**Activity:**
According to the article on Pakistan's population, poverty and economy, what level did the country's external debt cross in 2024?

**Document excerpt:**

With nearly 60% of the population under the age of 25, Pakistan has what could be an enormous demographic dividend, but without education, skills, and job opportunities, this youth bulge becomes a time bomb of discontent
Dr Zafar Khan Safdar
In the grand theatre of nations, some rise by design, others stumble through chance. Pakistan, blessed with youth, geography, and potential, has yet to fully awaken to its promise. Its challenges, so often viewed as insurmountable weights, may in truth hold the seeds of its rebirth. Population, poverty, and economic struggle are not unique to this land, nor are they permanent conditions. They are reflections of choices made, systems maintained, and opportunities left unattended. But what has been built can be rebuilt, and what has been delayed can still be delivered. Around the world, countries have turned despair into discipline, and chaos into clarity, not by magic but by will, wisdom, and unwavering purpose. Pakistan’s future, too, hinges not on what it lacks, but on how it chooses to use what it already possesses.
As of 2025, Pakistan’s estimated population has crossed 261 million, making it the fifth most populous country in the world. However, more alarming than the number itself is the rapid growth rate, which hovers around 1.9% annually, one of the highest outside Sub-Saharan Africa. The demographic burden is evident in overcrowded cities, strained infrastructure, and an overstretched education and health system. With nearly 60% of the population under the age of 25, Pakistan has what could be an enormous demographic dividend, but without education, skills, and job opportunities, this youth bulge becomes a time bomb of discontent. The link between unchecked population growth and poverty is well established. As families grow larger without corresponding increases in income, resources per capita dwindle. In rural areas, where fertility rates remain the highest, poverty is often intergenerational, compounded by low literacy, poor health outcomes, and lack of access to family planning.
Poverty that affects approximately 45% of the population when measured using the multidimensional poverty index (MPI), remains the most visible face of Pakistan’s crisis. While urban slums reflect visible destitution, rural poverty often goes unrecorded but is just as severe. Income inequality, poor agricultural productivity, gender disparities, and limited social safety nets all reinforce a vicious cycle. In particular, the role of women in both the population and poverty debates is crucial. Pakistan ranks among the lowest in the world for female workforce participation (hovering around 21%), and many women lack access to reproductive health services and decision-making power within families. A prosperous Pakistan must first be a Pakistan where its women are educated, employed, and empowered.
The economic challenge is no less severe. The economy, hamstrung by chronic fiscal deficits, an ever-widening trade imbalance, energy shortages, and a heavy reliance on debt-driven development, has little room to breathe. Pakistan’s external debt crossed $125 billion in 2024, with an increasing portion consumed by interest payments alone. Foreign direct investment remains weak, industrial growth is stagnant, and inflation routinely is in double digits, most recently averaging 22%. The Pakistani rupee has lost over 50% of its value in the past three years, diminishing purchasing power and increasing the cost of imports. Moreover, tax collection remains abysmally low, with the tax-to-GDP ratio hovering around 9.2% among the lowest in the world. Corruption, red-tapism, and political instability have all contributed to a climate of economic uncertainty and investor hesitation.

**Dataset section:**
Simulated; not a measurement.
{"formula": "GdAlO3", "space_group": "Pnma", "property": "relaxed structure and ground state", "method": {"name": "BLYP", "program": "dft", "in_general": "The crystal is relaxed with density functional theory in a plane-wave PAW code, using BLYP, a GGA functional, with spin. DFT starts from a learned potential's guess (PET-MAD or PET-OMat) where that lies near the starting structure, and from the starting structure too where the guess goes far. A few collinear magnetic orders are tried wherever a moment survives, and the relaxation keeps the starting symmetry unless such an order lowers it. All this is at 0 K, for perfectly ordered crystals, without zero-point energy, spin–orbit coupling, a Hubbard U or long-range dispersion forces."}, "structure": {"cell": {"a": 5.432, "b": 7.571, "c": 5.325}, "sites": [["Gd", "4c", 0.0461, 0.25, 0.4897], ["Al", "4a", 0, 0, 0], ["O", "4c", 0.4804, 0.25, 0.5791], ["O", "8d", 0.2109, 0.542, 0.7115]], "relaxed_in": "BLYP", "starting_structure": "a measured one from the Crystallography Open Database", "before_relaxation": {"space_group": "Pnma", "cell": {"a": 5.305, "b": 7.449, "c": 5.254}, "sites": [["Gd", "4c", 0.0378, 0.25, 0.4919], ["Al", "4a", 0, 0, 0], ["O", "4c", 0.4861, 0.25, 0.5721], ["O", "8d", 0.215, 0.5382, 0.7153]]}}, "values": {"volume_Å3_per_atom": 10.95, "density_g_per_cm3": 7.04, "formation_energy_eV_per_atom": -3.39, "band_gap_eV": 3.21, "least_direct_gap_eV": 3.21, "magnetic_order": "antiferromagnetic", "net_spin_moment_μB_per_formula_unit": 0.0, "largest_atomic_spin_moment_μB": 6.8}, "measured": ["Measured at 295 K: a = 5.305 Å, b = 7.449 Å and c = 5.254 Å (Acta Crystallographica C, 2004; COD 2014561). The relaxed volume is 5.5% larger. In the measured cell, the relaxed fractional coordinates put every atom within 0.05 Å of its measured place."], "notes_on_the_results": {"notes": ["Relaxed GdAlO₃: space group Pnma, 20 atoms in the primitive cell, 10.95 Å³ per atom, 7.04 g/cm³", "Neighbours: Gd has 8 O at 2.32 to 2.66 Å [2 more O at 3.05 to 3.11 Å]. Al has 6 O (4 at 1.94 and 2 at 1.96 Å) [AlO₆ octahedron]. O1 has 2 Al at 1.94 Å (154° apart) and 2 Gd at 2.32 and 2.41 Å. O2 has 2 Al at 1.94 and 1.96 Å (154° apart) and 3 Gd (1 at 2.36, 1 at 2.53 and 1 at 2.66 Å). The shortest Gd–Al distance is 3.11 Å, Gd–Gd 3.73 Å and Al–Al 3.79 Å.", "Formation energy: −3.390 eV per atom, from hcp Gd (space group P6_3/mmc, antiferromagnetic in BLYP, unlike the real metal), fcc Al (space group Fm-3m) and O₂ molecules.", "Magnetism: antiferromagnetic, with no net moment. Spins are opposed in all of the Gd–Gd pairs at 3.73 Å and in all at 3.82 Å. The spins form alternating (110) layers, 2.2 Å apart. The pairs that O bridges at over 140° are Gd–O–Gd at 5.13 Å (162°) and 5.32 Å (164°), all parallel. The moments within atomic spheres, whose radii are about 0.4 of each atom's shortest bond and so grow with it, are Gd ±6.80 μB.", "This is the lowest state found from 14 collinear starts. On the structure relaxed from parallel spins, rougher runs with fewer k-points give the states these energies in meV per Gd, by the share of Gd–Gd pairs that are opposed: this order (all at 3.73 Å, all at 3.82 Å, none at 5.13 Å and none at 5.32 Å), −3.4; all at 3.73 Å, half at 3.82 Å, half at 5.13 Å and none at 5.32 Å, −2.8; half at 3.73 Å, all at 3.82 Å, half at 5.13 Å and all at 5.32 Å, −2.4; all at 3.73 Å, none at 3.82 Å, all at 5.13 Å and none at 5.32 Å, −2.3; parallel, 0. With the full k-points, and relaxed only where that promised a gain, this state lies 3.4 meV per Gd below parallel spins. This order promised next to none, so its structure is the one to which the parallel start relaxed. The list leaves out further states, from −2.1 up.", "Band gap (BLYP): 3.21 eV, direct, at Γ. The conduction bands are as low at the zone-boundary point k = (0.5, 0, 0), to within 0.01 eV. Here k is in the reciprocal axes of the conventional cell."]}, "run_times": {"this_calculation": ["BLYP single point, 15 runs (spin-polarised): from 13 s (20 atoms, 36 k-points, light settings) to 47 s (40 atoms, 18 k-points, light settings) on 4 vCPUs (Intel Xeon), summing to 6.8 min.", "BLYP single point, 5 runs (spin-polarised): from 7 s (40 atoms, 16 k-points, light settings) to 27 s (20 atoms, 200 k-points) on 16 vCPUs, summing to 80 s.", "BLYP relaxation (20 atoms, 54 k-points, spin-polarised, 9 steps): 26 s on 16 vCPUs (AMD EPYC).", "BLYP single point with band energies, 2 runs (20 atoms, 200 k-points, spin-polarised): 28 s (bands at 73 k-points) and 28 s (bands at 30 k-points) on 16 vCPUs (AMD EPYC).", "Together these used 70 vCPU-minutes."]}}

**Solution for this task:**
$125 billion